SOURCE EXTRACT Block Start
### Making Sound Pictures to Identify Bird Songs

Top: Audio signal with three chirps. Bottom: Time-Frequency spectrogram of signal.

A trained musician can look at a musical score and imagine the sound of an entire orchestra. The score is a visual representation of the sounds. In an analogous way, we can represent birdsong by an image, and analysis of the image can tell us the species of bird singing. This is what happens with Merlin Bird ID. In a recent episode of Mooney Goes Wild, Niall Hatch of Birdwatch Ireland interviewed Drew Weber of the Cornell Lab of Ornithology, a developer of Merlin Bird ID. This phone app enables a large number of birds to be identified [TM237 or search for “thatsmaths” at irishtimes.com].

An especially interesting feature is Sound ID: just stand in a park, by the sea or in the hills and press “record”. Sound ID will compare the birdsongs to a large databank of recorded sounds and quickly identify the species. Sound ID is a major advance in sound identification and machine learning. Currently, it can identify about 250 European bird species and numerous more exotic species.

How does Sound ID work?

A recording of bird song is essentially a graph of air pressure against time, replete with information but difficult to interpret. The idea of Sound ID is to use a computer vision model to identify bird vocalisations. For Sound ID, an algorithm called a Short-time Fourier transform (STFT) converts the audio signal into an image called a spectrogram.

A spectrogram is a diagram with time on the horizontal axis and frequency on the vertical. It is very like a musical score, which has time on one axis and pitch on the other. Notes sounding at the same time appear as a vertical stack, a chord.

Once the audio has been converted into a spectrogram it can be fed into a standard computer vision model, which is trained to identify bird vocalisations based on their visual signature in the spectrogram. Computer image analysis is very advanced, and can be used to break the image into manageable pieces. Each piece can then be compared with a database of birdsongs.

The spectrogram image is processed by a model called a deep convolutional neural network (CNN). This network is tuned by examining a large number of birdsongs. It is also able to recognise extraneous background noises like traffic and human speech, and to eliminate them.

Training

Merlin’s Sound ID tool is trained using audio data when each bird is vocalising. Ornithologists select the precise moments when birds are singing, and tag those sounds with the corresponding bird species. The neural network uses a large number of parameters, called weights, to fit the data. A method called a gradient descent algorithm figures out how to adjust the weights to ensure that the model predictions match those of the Sound ID experts.

Several choices are necessary when constructing a spectrogram: the length of the audio clip, the optimal STFT window length, the vertical scaling, and the spatial dimensions of the spectrogram. Following extensive testing, Sound ID was set to use a window length of 512 samples, with 128 samples for the STFT and an image size of 128 x 512 pixels. This achieves a good balance between speed and model accuracy.

There is a wealth of information and technical details on the Cornell website. Merlin Bird ID is available free of charge. Once installed on your phone, it runs offline, without needing a network connection, and lets you record and identify the birds around you.
SOURCE EXTRACT Block End
THE PROBLEM:
According to the birdsong article above, which algorithm does Sound ID use to convert an audio signal into a spectrogram?
RECORDED INFORMATION Block Start
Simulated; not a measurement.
{"property": "core-level binding energies and their shifts (XPS)", "surface": "bare monoclinic ZrO₂(-111)", "species": "Hf(NEtMe)4 (tetrakis(ethylmethylamido)hafnium), adsorbed whole. Its Hf is bonded to 2 O of the surface; 2 of its N are each bonded to 1 Zr of the surface; 1 of its H is bonded to 1 Zr of the surface; 1 of its C is bonded to 1 Zr of the surface.", "structure_from": "r²SCAN+rVV10 in our DFT code relaxed it, after a search with a learned potential. It's the lowest structure found in which the adsorbate stays whole, and its reactions, which may lead lower, weren't searched for. In that functional it lies at -3.62 eV from the clean slab and the free adsorbate.", "series": ["Core levels after adsorption of compounds of Hf on bare monoclinic ZrO₂(-111), changing the ligands", "Core levels after adsorption of Hf(NEtMe)4 on bare oxides, changing the oxide", "Core levels after adsorption of Hf(NEtMe)4 on monoclinic ZrO₂(-111), changing how the surface is ended"], "slab": "The slab was cut from the bulk crystal, with 3 trilayers, of which the lowest is held. Its back is bare and relaxed. Here its cell has 72 O, 36 Zr, Hf, 12 C, 4 N and 32 H in all, on 1.33 nm², which makes 0.75 of the added species per nm².", "definition": "A binding energy is the energy that takes one electron out of that atom's core shell, with the other electrons relaxed and the nuclei held, as in the main line of an X-ray photoelectron spectrum (XPS). It counts from the clean face's vacuum level, with the substrate's own lines held where they are on the clean face, as spectra are aligned in practice. A measured spectrum counts from the sample's Fermi level, and so lies several 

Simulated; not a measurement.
{"material": "amorphous SiO₂/largely crystalline HfO₂ with an oxide layer of 75% Sr and 25% Pr", "family": "dipole layers between amorphous silica and largely crystalline hafnia", "design": {"dopant": "Sr", "codopant": "Pr", "share": 25}, "added_cations_1e14_per_cm2": {"Pr": 1.81, "Sr": 5.44}, "method": "Learned potentials made this structure. NEP89 quenched the two films, and PET-MAD relaxed them, and then, with every mass set to 25 u, melted the middle of the stack at 5000 K, held it at 3200 K for 4.5 ps, cooled it to 1400 K in 9 ps and then to 100 K, and relaxed it. r²SCAN in our DFT code at 500 eV (PAW, Γ point, dipole correction) then relaxed it for up to 12 steps, towards 0.12 eV/Å. Atoms tagged 0 stayed where the potentials put them, and those tagged 2 moved as one body. The undoped stacks' and crystalline oxides' values were calculated beforehand in our DFT code, with the same PAW files. A threshold shift is the vacuum step of a blank, which is the same stack with a layer of HfO₂, less this stack's. The learned potential is poor for open 4f shells, so it melted La in place of Pr, and only the DFT relaxation tells the two apart. There Pr is trivalent, with its 4f electrons held in the core, so their levels are left out of the gap.", "check_against_measurements": "This method missed its check: for six elements, differences between mean shifts were 0.32 V off, where 0.25 was allowed and predicting no change gives 0.44. That supports a large change's direction, and not its size. The other quantities are unchecked. No measured shift was compared for Pr. Measured with Sr alone, in other stacks: the most negative of five caps of unknown dose (Kirsch et al., Applied Physics Letters, 2008), whose shifts were 0.25 to 0.6 V in size (Sivasubramani et al., VLSI Symposium 2007).", "limits": "There is no silicon channel, gate metal or fixed charge, and the layer was put at the interface by hand. The potentials have no explicit long-range electrostatics. PET-MAD's energies favour large dipoles more than r²SCAN's do, so it probably exaggerates differences between layers. The slab's free faces can set its gap. The melt's height is fixed by an assumed volume for each oxide, which the added thickness mostly repeats.", "note": "This is one small glass. Its step scatters from glass to glass by 0.6 to 1.2 V, depending on the layer, so only the mean of many is a prediction. A state's shares are as our DFT code divides it among the atoms, and another division would give other shares.", "caution": "Some of these results are doubtful; see the notes after them.", "zero_of_the_shifts": "The blank only adds HfO₂ to HfO₂, which should shift nothing, yet its vacuum step lies 0.26 ± 0.05 V from that of the stack with no layer, for an unknown cause. So the zero of these shifts is unsure by about that much, and those from the blank were mostly more negative than the measured ones.", "threshold_shift_of_all_cells_V": {"mean": -0.888, "standard_error": 0.077, "cells": 127, "mean_from_the_stack_with_no_layer": -0.621}, "r2SCAN": {"vacuum_step_hafnia_less_silica_eV": -0.439, "slab_gap_eV": 4.142, "highest_filled_state_shares": {"Si": 0.01, "O": 0.93, "Hf": 0.0, "Sr": 0.02, "Pr": 0.03}, "lowest_empty_state_shares": {"Si": 0.0, "O": 0.47, "Hf": 0.49, "Sr": 0.01, "Pr": 0.02}, "threshold_shift_V": 0.043, "largest_force_left_eV_per_angstrom": 0.116, "dopants": {"Pr": {"effective_coordination_number": 3.92, "oxygen_bond_angstrom": 2.304, "share_of_its_oxygens_on_Si": 0.67, "share_of_its_oxygens_on_Hf": 0.22}, "Sr": {"effective_coordination_number": 5.76, "oxygen_bond_angstrom": 2.518, "share_of_its_oxygens_on_Si": 0.71, "share_of_its_oxygens_on_Hf": 0.46}}, "Si_O_Si_bridges": 39, "oxygens_on_one_Si": 18, "O_O_bonds": 0}, "structure_from_the_learned_potentials": {"cell_angstrom": [10.5, 10.5, 30.0], "elements": "Si O O Si Si Si Si O O Si Si O Si O O O O O O Si O O Si O O O O Si O Si O Si O O O O O O Si O O O Si O Si O Si Si O Si O Si Si O O Si O O O O O O O Si O Si O O O O O O O O O O Hf O O O O O O Hf Hf O Hf Hf Hf Hf O Hf O O Hf Hf Hf O O O O O O Hf Hf O O O O O O O Hf O O Hf O O O O O Hf O Hf O O O O O O O Hf O Hf O Hf Hf O O O Hf O Hf Hf O Sr Sr Pr Sr Sr O Pr O Sr O O Sr O O O O", "tags": "11100111110010101000110110011010100010101011100001110010100110110111010111121121121111111211121121112122112111212211122121112212122112112111221111111111111111111", "positions_angstrom": [[9.365, 0.464, 13.426], [3.565, 3.699, 10.926], [4.76, 6.437, 10.711], [3.596, 3.694, 6.587], [5.059, 10.08, 8.407], [7.726, 2.75, 12.239], [4.75, 8.368, 16.943], [10.112, 0.822, 14.846], [0.475, 4.484, 11.488], [3.32, 6.624, 11.465], [6.963, 6.134, 8.174], [6.933, 4.547, 8.465], [0.233, 9.78, 10.879], [4.485, 0.013, 5.196], [9.057, 1.975, 12.81], [4.47, 0.942, 7.71], [4.342, 9.841, 9.822], [0.477, 1.61, 7.854], [4.698, 9.013, 7.259], [1.615, 8.083, 7.046], [5.482, 5.847, 18.365], [10.309, 5.83, 9.32], [4.222, 6.594, 6.54], [3.247, 8.024, 12.173], [7.908, 3.489, 10.777], [10.227, 4.294, 7.196], [6.672, 10.283, 8.573], [6.535, 5.092, 13.279], [3.243, 5.506, 12.726], [5.058, 1.201, 6.193], [0.141, 4.079, 14.81], [3.952, 9.093, 5.795], [9.92, 10.482, 9.672], [4.401, 7.62, 5.259], [2.312, 8.982, 5.836], [0.42, 6.954, 6.973], [1.794, 10.027, 10.539], [8.428, 6.353, 7.472], [4.07, 2.937, 9.554], [5.656, 6.439, 7.282], [10.401, 8.291, 11.27], [4.059, 3.789, 8.134], [3.22, 0.267, 10.615], [3.126, 1.624, 9.709], [7.12, 3.212, 9.361], [4.502, 2.638, 5.743], [7.608, 0.792, 7.674], [0.862, 3.185, 7.671], [8.03, 2.126, 8.546], [6.199, 7.118, 10.969], [8.169, 9.946, 13.587], [1.047, 5.018, 10.104], [9.959, 5.845, 7.712], [2.048, 3.235, 6.571], [6.352, 8.602, 11.454], [10.395, 0.1, 8.107], [7.044, 6.914, 9.592], [1.39, 3.783, 9.098], [3.802, 5.15, 5.938], [6.948, 6.216, 12.165], [6.065, 5.69, 14.666], [8.996, 0.065, 7.245], [9.94, 4.001, 17.905], [3.876, 4.005, 12.485], [0.916, 9.347, 7.846], [10.167, 5.555, 15.252], [5.658, 2.607, 9.712], [5.464, 4.127, 12.586], [6.688, 1.162, 6.358], [2.194, 6.15, 10.372], [2.917, 7.122, 7.454], [7.8, 4.038, 13.322], [9.959, 8.622, 17.499], [1.456, 3.56, 20.099], [9.31, 10.048, 20.098], [6.772, 0.303, 24.804], [5.035, 3.837, 18.661], [0.887, 8.36, 20.508], [8.702, 6.079, 23.164], [7.994, 6.389, 18.552], [3.449, 7.511, 16.4], [9.966, 4.039, 22.422], [1.272, 9.273, 15.524], [6.692, 5.631, 16.653], [0.392, 0.138, 16.701], [6.513, 8.35, 20.75], [2.5, 2.047, 18.919], [5.172, 6.665, 20.181], [0.223, 2.388, 21.432], [5.3, 5.879, 23.673], [9.061, 7.592, 21.003], [5.719, 2.405, 21.65], [3.8, 10.212, 20.69], [3.612, 9.471, 23.632], [5.701, 9.978, 19.968], [10.366, 5.989, 21.876], [7.638, 7.657, 22.457], [1.505, 0.981, 20.487], [2.752, 3.954, 17.983], [1.532, 1.601, 17.229], [6.684, 4.881, 24.647], [4.872, 9.824, 16.263], [0.404, 7.58, 22.927], [5.532, 9.922, 23.613], [2.549, 8.699, 19.693], [3.631, 7.604, 21.206], [7.446, 2.746, 22.714], [6.198, 6.157, 21.867], [6.604, 1.402, 15.32], [10.145, 5.496, 19.948], [2.024, 2.542, 22.548], [7.232, 3.816, 17.723], [2.776, 0.614, 22.376], [6.098, 7.95, 23.784], [1.988, 6.9, 18.677], [8.72, 8.202, 19.035], [3.999, 2.569, 20.515], [6.417, 0.335, 21.996], [4.658, 4.166, 22.65], [7.295, 9.603, 18.543], [3.545, 6.611, 24.175], [2.97, 4.127, 21.629], [4.337, 1.864, 18.095], [8.365, 0.964, 19.156], [8.58, 9.337, 23.075], [9.924, 0.871, 22.519], [1.881, 9.587, 18.038], [8.937, 2.466, 24.753], [4.622, 8.495, 18.679], [1.873, 5.705, 22.141], [4.492, 1.357, 23.2], [8.428, 4.428, 19.202], [3.952, 5.092, 20.128], [8.214, 0.995, 23.634], [6.471, 1.32, 19.761], [10.23, 9.348, 21.856], [8.338, 4.122, 23.848], [5.1, 4.111, 16.539], [9.157, 2.566, 20.078], [6.506, 3.872, 20.211], [2.495, 7.738, 22.931], [1.491, 9.669, 22.68], [1.466, 7.862, 16.932], [1.061, 4.971, 18.521], [6.575, 1.676, 12.216], [3.214, 5.132, 15.452], [8.655, 2.883, 15.786], [5.737, 10.222, 12.762], [0.965, 2.741, 13.002], [7.449, 9.753, 15.993], [3.656, 0.542, 12.126], [4.588, 1.754, 15.781], [8.619, 5.532, 15.826], [9.378, 6.271, 11.832], [0.085, 0.092, 12.359], [9.083, 0.897, 17.331], [1.315, 8.494, 13.314], [0.8, 5.952, 16.504], [10.406, 6.674, 14.119], [3.305, 3.154, 13.73], [6.159, 7.628, 16.576]]}, "structure_after_r2SCAN": {"cell_angstrom": [10.5, 10.5, 30.0], "elements": "Si O O Si Si Si Si O O Si Si O Si O O O O O O Si O O Si O O O O Si O Si O Si O O O O O O Si O O O Si O Si O Si Si O Si O Si Si O O Si O O O O O O O Si O Si O O O O O O O O O O Hf O O O O O O Hf Hf O Hf Hf Hf Hf O Hf O O Hf Hf Hf O O O O O O Hf Hf O O O O O O O Hf O O Hf O O O O O Hf O Hf O O O O O O O Hf O Hf O Hf Hf O O O Hf O Hf Hf O Sr Sr Pr Sr Sr O Pr O Sr O O Sr O O O O", "tags": "11100111110010101000110110011010100010101011100001110010100110110111010111121121121111111211121121112122112111212211122121112212122112112111221111111111111111111", "positions_angstrom": [[9.393, 0.615, 13.364], [3.584, 3.739, 10.897], [4.806, 6.512, 10.643], [3.596, 3.694, 6.587], [5.059, 10.08, 8.407], [7.74, 2.867, 12.192], [4.712, 8.616, 16.754], [10.14, 1.057, 14.755], [0.523, 4.573, 11.483], [3.353, 6.682, 11.367], [6.963, 6.134, 8.174], [6.933, 4.547, 8.465], [0.24, 9.859, 10.867], [4.485, 0.013, 5.196], [9.082, 2.107, 12.726], [4.47, 0.942, 7.71], [4.316, 9.828, 9.798], [0.477, 1.61, 7.854], [4.698, 9.013, 7.259], [1.615, 8.083, 7.046], [5.451, 6.078, 18.204], [10.324, 5.85, 9.31], [4.222, 6.594, 6.54], [3.278, 8.086, 12.053], [7.937, 3.579, 10.729], [10.227, 4.294, 7.196], [6.672, 10.283, 8.573], [6.555, 5.229, 13.193], [3.259, 5.585, 12.652], [5.058, 1.201, 6.193], [0.15, 4.282, 14.715], [3.952, 9.093, 5.795], [9.911, 10.524, 9.662], [4.401, 7.62, 5.259], [2.312, 8.982, 5.836], [0.42, 6.954, 6.973], [1.8, 10.09, 10.541], [8.428, 6.353, 7.472], [4.093, 2.942, 9.547], [5.656, 6.439, 7.282], [10.43, 8.372, 11.261], [4.059, 3.789, 8.134], [3.252, 0.274, 10.626], [3.157, 1.636, 9.728], [7.132, 3.223, 9.349], [4.502, 2.638, 5.743], [7.608, 0.792, 7.674], [0.862, 3.185, 7.671], [8.03, 2.126, 8.546], [6.223, 7.242, 10.913], [8.218, 10.075, 13.547], [1.076, 5.049, 10.074], [9.959, 5.845, 7.712], [2.048, 3.235, 6.571], [6.362, 8.731, 11.376], [10.395, 0.1, 8.107], [7.069, 6.978, 9.547], [1.39, 3.783, 9.098], [3.802, 5.15, 5.938], [6.988, 6.351, 12.1], [6.051, 5.86, 14.55], [8.996, 0.065, 7.245], [9.95, 4.23, 17.776], [3.914, 4.095, 12.435], [0.916, 9.347, 7.846], [10.176, 5.757, 15.156], [5.675, 2.611, 9.698], [5.496, 4.255, 12.497], [6.688, 1.162, 6.358], [2.246, 6.168, 10.276], [2.917, 7.122, 7.454], [7.808, 4.163, 13.268], [9.928, 8.846, 17.369], [1.443, 3.804, 19.964], [9.28, 10.293, 19.969], [6.753, 0.545, 24.65], [5.047, 4.067, 18.532], [0.832, 8.61, 20.326], [8.683, 6.322, 23.01], [7.961, 6.641, 18.404], [3.407, 7.76, 16.221], [9.947, 4.281, 22.268], [1.227, 9.494, 15.4], [6.689, 5.87, 16.52], [0.4, 0.37, 16.594], [6.47, 8.602, 20.604], [2.509, 2.293, 18.772], [5.154, 6.91, 20.023], [0.207, 2.635, 21.283], [5.281, 6.122, 23.519], [9.034, 7.825, 20.864], [5.7, 2.653, 21.51], [3.769, 10.458, 20.525], [3.594, 9.713, 23.478], [5.67, 10.227, 19.804], [10.349, 6.235, 21.731], [7.62, 7.9, 22.303], [1.484, 1.23, 20.332], [2.756, 4.189, 17.854], [1.558, 1.83, 17.08], [6.665, 5.123, 24.493], [4.835, 10.062, 16.045], [0.385, 7.822, 22.774], [5.513, 10.164, 23.459], [2.512, 8.944, 19.543], [3.604, 7.855, 21.05], [7.427, 2.988, 22.56], [6.168, 6.402, 21.709], [6.672, 1.557, 15.137], [10.136, 5.77, 19.788], [2.005, 2.785, 22.394], [7.238, 4.065, 17.579], [2.757, 0.856, 22.222], [6.079, 8.192, 23.63], [1.996, 7.147, 18.533], [8.714, 8.437, 18.91], [3.996, 2.825, 20.357], [6.399, 0.577, 21.842], [4.639, 4.408, 22.496], [7.284, 9.843, 18.417], [3.527, 6.853, 24.021], [2.952, 4.375, 21.478], [4.343, 2.074, 17.96], [8.34, 1.201, 19.031], [8.562, 9.579, 22.921], [9.906, 1.113, 22.365], [1.848, 9.818, 17.891], [8.918, 2.709, 24.599], [4.595, 8.762, 18.482], [1.854, 5.948, 21.987], [4.474, 1.599, 23.046], [8.44, 4.669, 19.048], [3.947, 5.341, 19.993], [8.195, 1.237, 23.48], [6.449, 1.572, 19.624], [10.212, 9.595, 21.717], [8.32, 4.364, 23.694], [5.095, 4.299, 16.41], [9.139, 2.804, 19.933], [6.509, 4.132, 20.071], [2.477, 7.98, 22.777], [1.472, 9.912, 22.526], [1.421, 8.085, 16.789], [1.065, 5.214, 18.393], [6.59, 1.801, 12.146], [3.207, 5.343, 15.363], [8.66, 3.09, 15.668], [5.838, 10.34, 12.786], [0.99, 2.856, 12.999], [7.492, 9.963, 15.926], [3.707, 0.547, 12.133], [4.627, 1.997, 15.658], [8.621, 5.751, 15.696], [9.419, 6.36, 11.793], [0.102, 0.203, 12.316], [9.089, 1.127, 17.226], [1.417, 8.644, 13.233], [0.787, 6.159, 16.409], [10.453, 6.877, 14.039], [3.373, 3.253, 13.71], [6.119, 7.866, 16.395]]}, "notes_on_the_results": {"known_limit": "Where our DFT code holds a lanthanide's 4f shell in the core, it uses pslibrary's PAW files with an added f projector. That projector was set by agreement with VASP, so a repeat in VASP isn't wholly independent. "}, "run_times": ["melt and quench of 2 cells with the learned potential PET-MAD, 64 runs (161 atoms): 2,069 to 5,123 s each on 4 vCPUs (AMD EPYC, Intel Xeon).", "r²SCAN relaxation in our DFT code, 127 runs (161 atoms): 134 to 1,292 s each on 16 vCPUs (AMD EPYC, Intel Xeon).", "HSE06 single point in our DFT code, 4 runs (161 atoms): 418 to 782 s each on 16 vCPUs (AMD EPYC, Intel Xeon)."]}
RECORDED INFORMATION Block End
SOLUTION FOR THIS PROBLEM:
The Short-time Fourier transform (STFT).